EXTRACT TO READ:
▼
Workers Memorial Week event


We invite you to organize an action or event to commemorate fallen workers and build awareness to promote healthy and safe workplaces.

  • We will update our event page when plans start getting finalized.
  • Got an event planned? Let us know!


Large or small, actions raise public awareness that workplace injuries, illness and fatalities are NOT accidents - they are senseless, preventable tragedies. We encourage everyone who cares about worker safety and health to participate however they can. Some ideas for actions include:

In-person event ideas:

  • Make a Workers' Memorial Week banner, and hold/hang it where it can be widely seen;
  • Display posters with the faces and/or names of workers who died from work-related injuries/illnesses or injured/sick workers;
  • Prepare an altar dedicated to workers killed at work;
  • Physically distanced die-in in a park or other outdoor open area;
  • Installation with caskets / boots / scrubs / flowers or other representing lives lost or injuries / illnesses related to work;
  • Caravan for workers’ lives

Digital local event ideas:

  • Hold a training, teach-in, or discussion group about worker injuries and illnesses and how preventable these are.
  • Organize a delegation to meet with elected officials to get their support for health and safety legislation.
  • Get a proclamation passed in the City, County or governmental agency.
  • Local unions and central labor councils can also pass resolutions and proclamations to recognize Workers’ Memorial Week.
Workers Memorial Week event
  • Write an op-ed or letter to the editor for your local paper, highlighting local workplace fatalities and prevention strategies (tips on writing them here).
▲
TASKS AND EXERCISES:
A. List every idea that the text on Workers Memorial Week gives under "In-person event ideas:".
B. Does each statement agree with the text on Workers Memorial Week? Answer yes or no for each and quote the words that decide it: (i) Only large actions raise public awareness. (ii) The event page will be updated when plans start getting finalized. (iii) The text describes workplace fatalities as accidents.

SUPPLIED DATA:
▼
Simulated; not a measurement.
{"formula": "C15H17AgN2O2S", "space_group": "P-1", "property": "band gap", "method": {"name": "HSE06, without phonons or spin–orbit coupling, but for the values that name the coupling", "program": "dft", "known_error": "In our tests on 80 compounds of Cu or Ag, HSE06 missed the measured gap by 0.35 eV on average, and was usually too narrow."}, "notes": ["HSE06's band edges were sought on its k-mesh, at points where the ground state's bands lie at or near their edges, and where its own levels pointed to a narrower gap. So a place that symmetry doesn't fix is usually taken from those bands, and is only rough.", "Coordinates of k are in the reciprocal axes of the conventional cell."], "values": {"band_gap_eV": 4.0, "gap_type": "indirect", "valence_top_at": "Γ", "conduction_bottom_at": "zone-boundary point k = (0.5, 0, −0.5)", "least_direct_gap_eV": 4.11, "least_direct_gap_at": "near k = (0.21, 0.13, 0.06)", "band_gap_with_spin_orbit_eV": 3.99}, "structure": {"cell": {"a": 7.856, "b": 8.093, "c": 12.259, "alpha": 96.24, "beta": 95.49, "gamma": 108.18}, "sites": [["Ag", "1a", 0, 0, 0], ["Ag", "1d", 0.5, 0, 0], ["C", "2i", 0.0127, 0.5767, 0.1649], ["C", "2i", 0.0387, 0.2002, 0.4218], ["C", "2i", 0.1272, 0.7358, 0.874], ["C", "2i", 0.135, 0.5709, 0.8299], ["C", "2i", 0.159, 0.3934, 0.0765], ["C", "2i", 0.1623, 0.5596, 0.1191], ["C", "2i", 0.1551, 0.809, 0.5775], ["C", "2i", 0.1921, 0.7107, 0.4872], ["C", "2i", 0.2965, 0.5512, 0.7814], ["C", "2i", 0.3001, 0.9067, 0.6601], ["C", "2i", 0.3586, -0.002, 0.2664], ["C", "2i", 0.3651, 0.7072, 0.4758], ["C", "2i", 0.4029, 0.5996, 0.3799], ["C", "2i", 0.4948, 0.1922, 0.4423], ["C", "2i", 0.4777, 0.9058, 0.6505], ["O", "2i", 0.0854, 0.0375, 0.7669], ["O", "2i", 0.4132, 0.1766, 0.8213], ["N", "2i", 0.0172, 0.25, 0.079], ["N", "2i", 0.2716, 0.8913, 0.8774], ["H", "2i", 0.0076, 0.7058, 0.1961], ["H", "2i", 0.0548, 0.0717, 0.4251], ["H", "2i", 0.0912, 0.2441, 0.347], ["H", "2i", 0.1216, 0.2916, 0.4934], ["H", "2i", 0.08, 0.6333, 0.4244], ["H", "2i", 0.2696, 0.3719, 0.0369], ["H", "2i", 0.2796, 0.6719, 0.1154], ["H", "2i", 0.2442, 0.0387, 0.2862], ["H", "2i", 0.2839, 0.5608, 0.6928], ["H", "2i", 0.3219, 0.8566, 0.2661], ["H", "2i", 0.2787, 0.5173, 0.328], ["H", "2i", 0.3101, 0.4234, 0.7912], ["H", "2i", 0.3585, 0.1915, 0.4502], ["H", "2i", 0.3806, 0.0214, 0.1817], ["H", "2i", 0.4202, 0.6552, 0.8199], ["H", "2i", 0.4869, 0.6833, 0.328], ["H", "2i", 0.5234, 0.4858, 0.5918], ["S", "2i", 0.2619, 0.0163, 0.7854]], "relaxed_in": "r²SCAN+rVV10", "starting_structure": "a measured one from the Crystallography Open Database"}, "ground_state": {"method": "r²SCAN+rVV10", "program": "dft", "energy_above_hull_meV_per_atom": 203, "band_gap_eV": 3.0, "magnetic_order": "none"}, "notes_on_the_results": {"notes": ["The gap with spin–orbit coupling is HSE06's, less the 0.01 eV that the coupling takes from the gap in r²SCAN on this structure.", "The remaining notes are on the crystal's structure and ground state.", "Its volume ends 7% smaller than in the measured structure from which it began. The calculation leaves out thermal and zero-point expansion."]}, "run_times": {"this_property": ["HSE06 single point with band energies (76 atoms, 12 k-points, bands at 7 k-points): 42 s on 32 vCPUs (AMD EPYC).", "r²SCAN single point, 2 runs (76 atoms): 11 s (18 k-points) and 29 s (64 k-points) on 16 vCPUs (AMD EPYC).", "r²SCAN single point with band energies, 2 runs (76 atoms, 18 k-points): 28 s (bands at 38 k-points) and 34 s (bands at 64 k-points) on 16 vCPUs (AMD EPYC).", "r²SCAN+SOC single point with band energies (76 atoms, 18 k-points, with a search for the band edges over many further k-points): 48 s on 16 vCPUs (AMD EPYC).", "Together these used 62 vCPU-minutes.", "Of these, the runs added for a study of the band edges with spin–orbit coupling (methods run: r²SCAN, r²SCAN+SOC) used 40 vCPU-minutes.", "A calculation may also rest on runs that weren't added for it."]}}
▲
EXERCISE ANSWERS:
A.
- Make a Workers' Memorial Week banner, and hold/hang it where it can be widely seen
- Display posters with the faces and/or names of workers who died from work-related injuries/illnesses or injured/sick workers
- Prepare an altar dedicated to workers killed at work
- Physically distanced die-in in a park or other outdoor open area
- Installation with caskets / boots / scrubs / flowers or other representing lives lost or injuries / illnesses related to work
- Caravan for workers’ lives

B.
(i) No: "Large or small, actions raise public awareness"
(ii) Yes: "We will update our event page when plans start getting finalized."
(iii) No: "workplace injuries, illness and fatalities are NOT accidents"